For those living in the Basque town of Guernica WW2 began on 26 April 1937, when Nazi Germany bombed the town on behalf of Franco and the Nationalist Government during the Spanish Civil War. The raid, led by the Nazi Luftwaffe, targeted civilians and killed many. The estimated figures are disputed, but it’s believed that between 200 and 250 people were killed and many hundreds wounded.
Franco’s aim was simply to terrorise those who did not support him, but for Nazi Germany, it was a chance to practise a policy of imperialism: how would the world react?
Nazi military leader Hermann Göring described involvement in Spain as an “opportunity to test under fire whether [war] material had been adequately developed”. Nazi commander Wolfram Von Richthofen described the carnage: “Guernica, a city with 5,000 residents, has been literally razed to the ground. Bomb craters can be seen in the streets. Simply wonderful.” This was the first use of Blitzkrieg (a technique later seen in London) and was the climax of Hitler’s German re-armament programme.
But it wasn’t just a military training run. Historian Paul Preston told the BBC in 2003, “Germany and Italy were in it [the Spanish Civil War] because they wanted to weaken Britain and France, seeing it as an opportunity to change the balance of power.” In strategic terms a Facist Spain was good news for the Nazis: it ensured Europe’s third largest country would be sympathetic to their aims of imperialism. WW2 in Europe was underway.
There had been an attempt by Britain to stop any international involvement in Spain with a Non-Intervention Agreement, but it didn’t work. Hitler and Mussolini supported Franco despite signing the agreement – providing weapons, transportation of troops, and of course bombing raids such as Guernica. In fact, it seemed that only Britain stuck to the agreement with a ban on British sales of fuel to the Republicans in Gibraltar, a decision that historian Gareth Stockey says came as a “huge boon to Franco, whose Army of Africa was at the time stranded in Morocco”.
It has been said that the bombing of Guernica and the Spanish Civil War provided the green light Hitler needed for WW2. Preston goes further: “Had they [Britain] been stronger in opposing then I think the whole course of events, Anschluss, Munich, the whole thing would have been dramatically different. If you push me, I’d end up saying there probably wouldn’t have been a Second World War.”

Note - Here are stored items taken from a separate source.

Pd in Fm-3m, neutral H interstitial, 27-atom cell
functional: AM05
remark: doubtful: the average over energy may be far from the value at the Fermi level itself, and can even change the other way
density of states within about 0.4 eV of the Fermi energy: 1.481 states/eV per atom

Ti4CN3 in Cmmm, neutral Ti vacancy (next to 1 C and 5 N), 32-atom cell
functional: DFT (PBEsol)
density of states within about 0.4 eV of the Fermi energy: 0.306 states/eV per atom

TaNbS2Se2, 2D slab
functional: DFT (PBEsol)
remark: doubtful
density of states within about 0.4 eV of the Fermi energy: 0.641 states/eV per atom

SnNi2Nb8Si in P422
functional: DFT (PBEsol)
density of states within about 0.4 eV of the Fermi energy: 0.861 states/eV per atom
excess enthalpy over a mechanical mixture of P4/mcc Nb4NiSi and P4/mcc Nb4NiSn: 24.43 meV per atom

MoZrTe4 in P-6m2, bromine incorporated on the tellurium sublattice (next to 3 Mo), dopant: Br, 25%
functional: r2SCAN+SOC
remark: doubtful
density of states within about 0.4 eV of the Fermi energy: 0.797 states/eV per atom

Al6ZrHf in Cmcm
functional: DFT (PBEsol)
remark: doubtful: it relaxed to a cell whose proportions differ from the given one's by over 8%
density of states within about 0.4 eV of the Fermi energy: 0.293 states/eV per atom
excess enthalpy over a mechanical mixture of Fmmm ZrAl3 and Fmmm HfAl3: -0.005 meV per atom

ThNa in Cmmm
functional: r2SCAN+SOC
density of states within about 0.4 eV of the Fermi energy: 0.991 states/eV per atom

hexagonal silver oxide, lead incorporated on the silver sublattice, 1-in-18 replacement
functional: DFT-LDA
density of states within about 0.4 eV of the Fermi energy: 0.484 states/eV per atom

Al2NbTi3C2 in P3m1, neutral titanium vacancy (site 2 of 3), 32-site supercell
functional: DFT (PBEsol)
density of states within about 0.4 eV of the Fermi energy: 0.540 states/eV per atom

TiNb2MoSi8 in C222, Bi substituting for Si (next to 1 Mo, 2 Nb, 9 Si and 2 Ti), 12.5% Bi
functional: SCAN
density of states within about 0.4 eV of the Fermi energy: 0.350 states/eV per atom

Ru3LaSi2 in P6/mmm, gallium incorporated on the silicon sublattice, dopant: Ga, 25%
functional: r2SCAN meta-GGA
density of states within about 0.4 eV of the Fermi energy: 0.841 states/eV per atom

Nb4S5Se3 in P3m1
functional: PBE+D3(BJ)
remark: doubtful: the average over energy may be far from the value at the Fermi level itself, and can even change the other way
density of states within about 0.4 eV of the Fermi energy: 0.696 states/eV per atom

Computed values

Crystal, Symmetry, System, Theory, Remark, "Defect level E(0/-1) − Ev, (001) biaxial strain of -2% [eV]"
anatase TiO2, I41/amd, "substitutional iron on the titanium site, ground-state structure at each charge state q", HSE06, the supercell may bias an open shell's anisotropy; it may have changed its form; not checked against measurements, 1.286
ZrHfO4, Pc, "substitutional fluorine on the oxygen site, ordered phase of the alloy, minimum-energy defect configuration at each q", HSE06, the supercell may bias an open shell's anisotropy; a charge isn't stable at this strain; not checked against measurements, 5.242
{"compound": "Ag5Mg2Sn (031) surface", "space_group": "#55", "method": "r²SCAN", "surface energy [J/m2]": 0.8}
{"compound": "BNbRu", "space_group": "#63", "method": "r²SCAN", "density [g/cm³]": 9.19, "energy above competing phases [meV/atom]": 174, "cohesive energy [eV/atom]": 6.77, "states at Fermi level [per eV per atom]": 0.54}
{"compound": "InAl2N3", "space_group": "Cmc21", "system": "(100) surface", "method": "r²SCAN", "surface energy [J/m2]": 2.0}
{"compound": "zinc-blende GeSi", "space_group": "F-43m", "method": "r²SCAN", "bulk modulus [GPa]": 84}
{"compound": "GeNNb3", "space_group": "#63", "system": "neutral V_N, N-rich", "method": "r²SCAN", "formation energy [eV]": 2.3}
{"compound": "O32P8Sb7Y", "space_group": "#8", "method": "rev-vdW-DF2", "density [g/cm³]": 4.37, "energy above competing phases [meV/atom]": 16}
{"compound": "GaSb", "space_group": "P4/nmm", "method": "r2SCAN+rVV10", "calculated band gap [eV]": 0.0, "observed": "GaSb (sphalerite, F-43m): band gap 0.72 eV"}
{"compound": "alpha-titanium (10-13) surface", "space_group": "#194", "method": "r2SCAN+rVV10", "surface energy [J/m2]": 2.4, "observed": "Ti (P63/mmc): mean surface energy 1.7 J/m²"}
{"compound": "Bi16CrO56Sn15", "space_group": "#2", "method": "r²SCAN", "remark": "the magnetic order is undecided", "magnetic moment [μB/atom]": 0.0}
{"compound": "Co3Mo2Si", "space_group": "#194", "method": "r²SCAN", "remark": "the magnetic order is undecided", "largest atomic moment [μB]": 0.72, "magnetisation [T]": 0.11, "size of the spin polarisation at Fermi level [%]": 19, "lead of parallel spins over the best other order [meV per magnetic atom]": -2}
{"compound": "Ag2BaIn2", "space_group": "#62", "method": "r²SCAN", "volume [Å³/atom]": 27}
{"compound": "Bi4Te5S", "space_group": "R-3m", "method": "the study of doping limits (r2SCAN+rVV10, against HSE06's band edges)", "n-type doping limit below the conduction-band bottom [eV]": -0.26}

formula	case	method	remark	result
low-cristobalite SiO2 (101) facet terminated by single silanols at 4.9/nm²	C atom (in a molecule with no bond to the surface; bonded to 2 H, N and C) of intact adsorbed (3-aminopropyl)triethoxysilane, adsorbed at an areal density of 0.61/nm²	HSE06 ΔSCF on r2SCAN+rVV10 geometries	its lab check passed, but had no case like this	C 1s XPS binding energy referred to the vacuum level of the surface before adsorption and calibrated to a single measured peak 291.53 eV
Mo(110)-(2×1) with 0.5 ML of O in threefold hollow sites	C atom (in C2H5O; bonded to 2 H, O and C) of reacted Si(OEt)4 (split into C6H15O3Si (on Mo and O) and C2H5O (on Mo)), adsorbed at an areal density of 0.89/nm²	RPBE ΔSCF on r2SCAN+rVV10 geometries	its lab check passed, but had no case like this; other products may be lower	C 1s BE (vs. EF, one-point calibration to experiment) 286.11 eV
am-HfO2 with a surface OH concentration of 6.7 per nm²	C atom (bonded to 3 H and C; one of 3 alike) of intact adsorbed NEt3, adsorbed at an areal density of 0.84/nm²	r2SCAN ΔSCF on r2SCAN+rVV10 geometries	its lab check passed, but had no case like this; one small patch, and a learned potential made the glass	C 1s XPS binding energy referred to the vacuum level of the surface before adsorption and calibrated to a single measured peak 289.62 eV
pristine TiN(100)	C atom (bonded to 2 O, and to N of the surface) of intact adsorbed CO2, adsorbed at an areal density of 0.86/nm²	PBEsol ΔSCF on r2SCAN+rVV10 geometries	its lab check passed, but had no case like this	C 1s BE (vs. EF, one-point calibration to experiment) 288.00 eV
pristine Ru(0001)	C atom (bonded to 3 H and Si; one of 3 alike) of intact adsorbed SiMe3(NMe2), adsorbed at an areal density of 0.99/nm²	PBEsol ΔSCF on r2SCAN+rVV10 geometries	its lab check passed, but had no case like this; the hole is probably overscreened in this small cell; a charge-transfer final state, so the main line may lie higher	C 1s BE (vs. EF, one-point calibration to experiment) 284.99 eV
pristine Ir(111)	C atom (in C14H17Ru; bonded to 3 H and C) of the adsorbed product of the step Ru(EtCp)2 → C14H17Ru* + H* (Ru(EtCp)2 dissociates at a C-H bond of an ethyl's CH3), adsorbed at an areal density of 0.98/nm²	PBEsol ΔSCF on r2SCAN+rVV10 geometries	its lab check passed, but had no case like this; the product may have lower forms	C 1s BE (vs. EF, one-point calibration to experiment) 284.45 eV
am-Al2O3 with a surface OH concentration of 7.2 per nm²	C atom (bonded to 2 H, N and C) of intact adsorbed BuNH2, adsorbed at an areal density of 0.90/nm²	PBEsol ΔSCF on r2SCAN+rVV10 geometries	one small patch, and a learned potential made the glass; the surface is metastable, as it has a lower form	C 1s XPS binding energy referred to the vacuum level of the surface before adsorption and calibrated to a single measured peak 291.65 eV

Q: What does r2SCAN, from the optical spectrum give for Cu14ZnB22O33 (Cm) (wavelength: 633, thickness: 10)?
A: The ħω_p (Drude) is 3.50 eV.

Task: estimate the r2SCAN+rVV10 result for LaCoC2 (Amm2).
Answer: formation enthalpy -0.30 eV atom⁻¹

Task: estimate the DFT-HSE06 result for BaHgAsH (P3m1).
Answer: calculated minimum direct band gap 0.55 eV, density 7.40 g/cm^3 and formation energy with respect to competing phases 5 meV atom⁻¹

Q: What does linear response in PBEsol give for CaIr2SiP (I4mm)?
A: The total EPC strength is 0.25.

Task: estimate the r2SCAN with independent particles and HSE06's gap result for MgNiO3 (R-3) (gap: HSE06, wavelength: 589, thickness: 500).
Answer: ε_∞ (IPA) 6.60

Task: estimate the DFT-HSE06 result for GaAsO3 (P6_3mc).
Answer: calculated minimum direct band gap 5.14 eV

Task: estimate the DFT-r2SCAN result for LiGeON (Pnma).
Answer: magnetic moment 0.00 μ_B/atom

Task: estimate the r2SCAN+U+rVV10 result for 2H-BaNiO3.
Answer: formation enthalpy -1.89 eV atom⁻¹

Simulation summary

Q: What does DFT-PBEsol give for Hf6ZrTiPd4 (I4mm)?
A: The E_f is -0.5 eV atom⁻¹.

Task: estimate the r2SCAN+SOC result for Sn2Te5 (C2/m) (remark: doubtful: it includes the strain energy of another functional's geometry).
Answer: E_f -0.1 eV atom⁻¹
compound; space group; system; experiment; theory; remark; result
wurtzite ZnS; P63mc; -; "ZnS (cubic, F-43m): refractive index 2.35 (at 633 nm, bulk, mean index); ZnS (phase not stated): electronic permittivity 5; ZnS (wurtzite, P63mc): size of the birefringence 0.02"; LDA; -; "orientationally averaged electronic relative permittivity εr,∞ 6.124; directionally averaged long-wavelength refractive index 2.475; ne − no 0.025"
C; -; sheet, +0.5% biaxial strain in its plane; -; r²SCAN; -; "strain energy per atom 1.747 meV/atom; mean normal membrane stress (tension positive) 2.108 N/m"
CuP₂SbSe₆; P3̄1c, #163; +1.6% (112̄0) biaxial strain, out-of-plane dimension fixed; -; PET-OMat-S+D3(BJ) (machine-learned potential); -; "strain energy per atom -5.888 meV/atom; mean biaxial stress (tension positive) 0.315 GPa"
cubic BaTiO₃; Pm3̄m, #221; (001) biaxial strain, ε = -4.5%; -; r²SCAN; doubtful; hole effective mass (harmonic mean over directions) 1.121 m_e
Fe2Co3Ni3; P4mm; -; -; SevenNet-0 (machine-learned potential); -; V/N 11.0 A^3/atom
NbV₄C₃; P6₃/mmc, #194; at p = 5 GPa; -; rSCAN; -; density of states within about 0.4 eV of the Fermi energy 0.592 states/eV per atom
AsGaAl₂N₄; Pm, #6; -; -; HSEsol; -; theoretical energy band gap 0.85 eV
In₂NAs; P4̄m2, #115; -; -; GGA-PBEsol; -; "ρ 6.254 g/cm³; average nearest-neighbor distance ⟨dNN⟩ 2.324 Å; unit cell dimension a 3.900 Å; unit cell dimension c 5.561 Å; average of the 4 shortest interatomic distances from the As site 2.570 Å"
alpha-BeCl2; Ibam; -; a = 5.285, b = 9.807, c = 5.227 Å (diffraction, on the paper's own axes); r²SCAN+D3(BJ); doubtful; unit cell dimension a 5.144 Å
ordered In₀.₅Ga₀.₅P; P3m1, #156; -; -; PET-OMAD-S (machine-learned potential); -; V/N 22.7 A^3/atom
Pb₃ZrTi₂O₉; Pm, #6; -1% strain applied along the [010] axis; -; GGA-PBE; doubtful; effective mass of electrons 0.96 m_e
Fe6Co6PtNi; P4mm; -; -; PET-OMat-S (machine-learned potential); -; V/N 11.7 A^3/atom
GeZrTi₂O₈; P4̄m2, #115; -; -; GGA-PBEsol; -; formation energy -2.74 eV per atom
In₃Ga₄As₃Sb₄; R3m, #160; -1.5% strain applied along the [0001] axis; -; MACE-MPA-0+D3(BJ) (machine-learned potential); -; "strain energy per atom 1.716 meV/atom; uniaxial stress (tension positive) -1.278 GPa"
GeSb2Te4; -; sheet; -; PW91; doubtful; VBM depth below vacuum 4.56 eV
Pb₄GeSe₃Te₂; Cm, #8; -; -; GGA-PBE; -; effective mass of electrons 0.18 m_e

Preston’s argument is a thought-provoking one that suggests a British intervention in Spain after the bombing of Guernica might well have curtailed Hitler’s imperialist ambitions. More importantly, could an early alliance between Britain and the Soviet Union (who supported the Republicans) against the Fascist powers in Spain have made the Molotov–Ribbentrop Pact of August 1939 impossible? If so, the question arises, would Hitler have been able to invade Poland on 1 June 1939 at all?
When we remember those who lost their lives, loved ones, and homes in Guernica, it’s clear that the ramifications of that terrible event – portrayed in all its horror by Pablo Picasso – reverberated well beyond this small Basque town.